Abstract:
A circuit to provide a fast convenient means of amplifying a low level analog/digital signal to very high voltage to drive a large capacitance of a multi-colored cathode ray tube. The circuit employs two high voltage/frequency planar triodes to source and sink, respectively, current to the highly capacitive load. The &#34;source&#34; tube receives its control from a low level source through a high voltage/optical isolator and the &#34;sink&#34; tube receives its control signal in much the same manner, but without an isolator.

Description:
BACKGROUND OF THE INVENTION 
     1. The Field Of The Invention 
     The present invention relates to a switching high voltage power supply and in particular to a fast acting amplifier for use in driving a capacitance of a multi-colored cathode ray tube. 
     2. The Prior Art 
     Switchable high voltage power supplies are well known in and of themselves. For example, U.S. Pat. No. 3,659,190 shows a switchable high voltage power supply which uses two series connected transistor chains. However, this device has a disadvantage in that it is relatively expensive due to the large number of transistors involved and the numerous connections that are required. 
     A further example of a switchable high voltage power supply may be found in U.S. Pat. No. 3,892,977 which has a basic voltage source and a plurality of switching voltage sources in series therewith. The sources are switchable into and out of the circuit by logic circuitry which is not electrically referenced to the sources. However, this device is still relatively expensive due to the large number of components involved therein. 

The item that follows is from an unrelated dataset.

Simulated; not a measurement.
{"formula": "Li2Pd3B", "space_group": "P4_332", "property": "sound speeds, the Debye temperature, and rough estimates of the thermal conductivity", "method": {"name": "Christoffel's equation for sound, starting from the crystal as relaxed in rev-vdW-DF2", "program": "VASP 6.6.1", "run_in": "rev-vdW-DF2", "by_quantity": ["Debye temperature, longitudinal speed of sound, transverse speed of sound: rev-vdW-DF2, from the elastic constants"], "in_general": "The elastic constants, from strained cells in the ground state's own method, give the speeds and the Debye temperature. Cahill's model gives the conductivity of a glass, and Slack's formula a rough one for the crystal, with no scattering calculated and the anharmonicity guessed from Poisson's ratio. In our test on 51 measured crystals, with r²SCAN's elastic constants, Slack's was typically off by a factor of 2.6, either way. The ground state's own program gives the stresses. Our own scripts fit the elastic constants to them, and apply the published formulas."}, "caution": "Some of these results are doubtful; see the notes after them.", "structure": {"cell": {"a": 6.783}, "sites": [["Li", "8c", 0.4453, 0.4453, 0.4453], ["Pd", "12d", 0.125, 0.6945, 0.5555], ["B", "4a", 0.125, 0.125, 0.125]], "relaxed_in": "rev-vdW-DF2", "starting_structure": "a measured one from the Crystallography Open Database"}, "values": {"longitudinal_sound_speed_of_a_polycrystal_in_km/s": 4.75, "shear_sound_speed_of_a_polycrystal_in_km/s": 2.07, "Debye_mean_of_the_sound_speeds_in_km/s": 2.31, "highest_sound_speed_in_any_direction_in_km/s": 5.07, "lowest_sound_speed_in_any_direction_in_km/s": 1.5, "acoustic_impedance_of_a_polycrystal_in_MRayl": 34.8, "Debye_temperature_from_the_elastic_constants_in_K": 292, "least_lattice_thermal_conductivity_at_300_K_by_Cahill's_model_in_W/(m_K)": 0.81, "lattice_thermal_conductivity_at_300_K_by_Slack's_formula_in_W/(m_K)": null}, "notes_on_the_results": {"notes": ["Sound, from the elastic constants by VASP's rev-vdW-DF2: in a polycrystal 4.75 km/s lengthwise and 2.07 in shear, from a bulk modulus of 123 GPa, a shear modulus of 31.5 GPa and a density of 7.32 g/cm³. Its acoustic impedance is 34.8 MRayl.", "The three waves' speeds in km/s are 4.46, 2.57 and 2.57 along a. Over all directions they range from 1.50 to 5.07.", "Debye temperature: 292 K, from a mean speed of 2.31 km/s, which is over the single crystal's directions and weights the slowest waves most.", "Cahill's model gives 0.81 W/(m K) at 300 K for the conductivity that its lattice would have as a glass, which is roughly the least that it could have.", "In rev-vdW-DF2 it is a metal, whose electrons carry and scatter heat, so Slack's estimate is left out.", "A strain moves atoms by up to 0.11 Å, so a constant may depend on the strain's size."]}, "run_times": {"this_calculation": ["The learned potential PET-OMat, finite-difference Hessian to precondition DFT's relaxation, 3 runs (24 atoms): 7 to 11 s each on 4 vCPUs, summing to 28 s.", "VASP, rev-vdW-DF2 relaxation in a fixed cell for the elastic constants, 3 runs (24 atoms, 9×9×9 k-mesh): from 5.6 min (3 steps) to 2.2 h (12 steps) on 32 vCPUs (AMD EPYC), summing to 3.2 h.", "VASP, rev-vdW-DF2 single point for the elastic constants (24 atoms, 9×9×9 k-mesh): 3.6 min on 32 vCPUs (AMD EPYC).", "Together these used 105 vCPU-hours."]}}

     SUMMARY OF THE INVENTION 
     The present invention relates to a high voltage power supply having the capability of rapidly switching between voltage states thus making the circuit suitable for use in driving a large capacitance of a multi-colored cathode ray tube or the like. The subject circuit includes a pair of high voltage/frequency planar triodes as a source and sink, respectively, for the current to a highly capacitive load. The source tube receives a control input from a low level source through a high voltage optical isolator while the sink tube receives its control signal much in the same manner, but without the use of an isolator.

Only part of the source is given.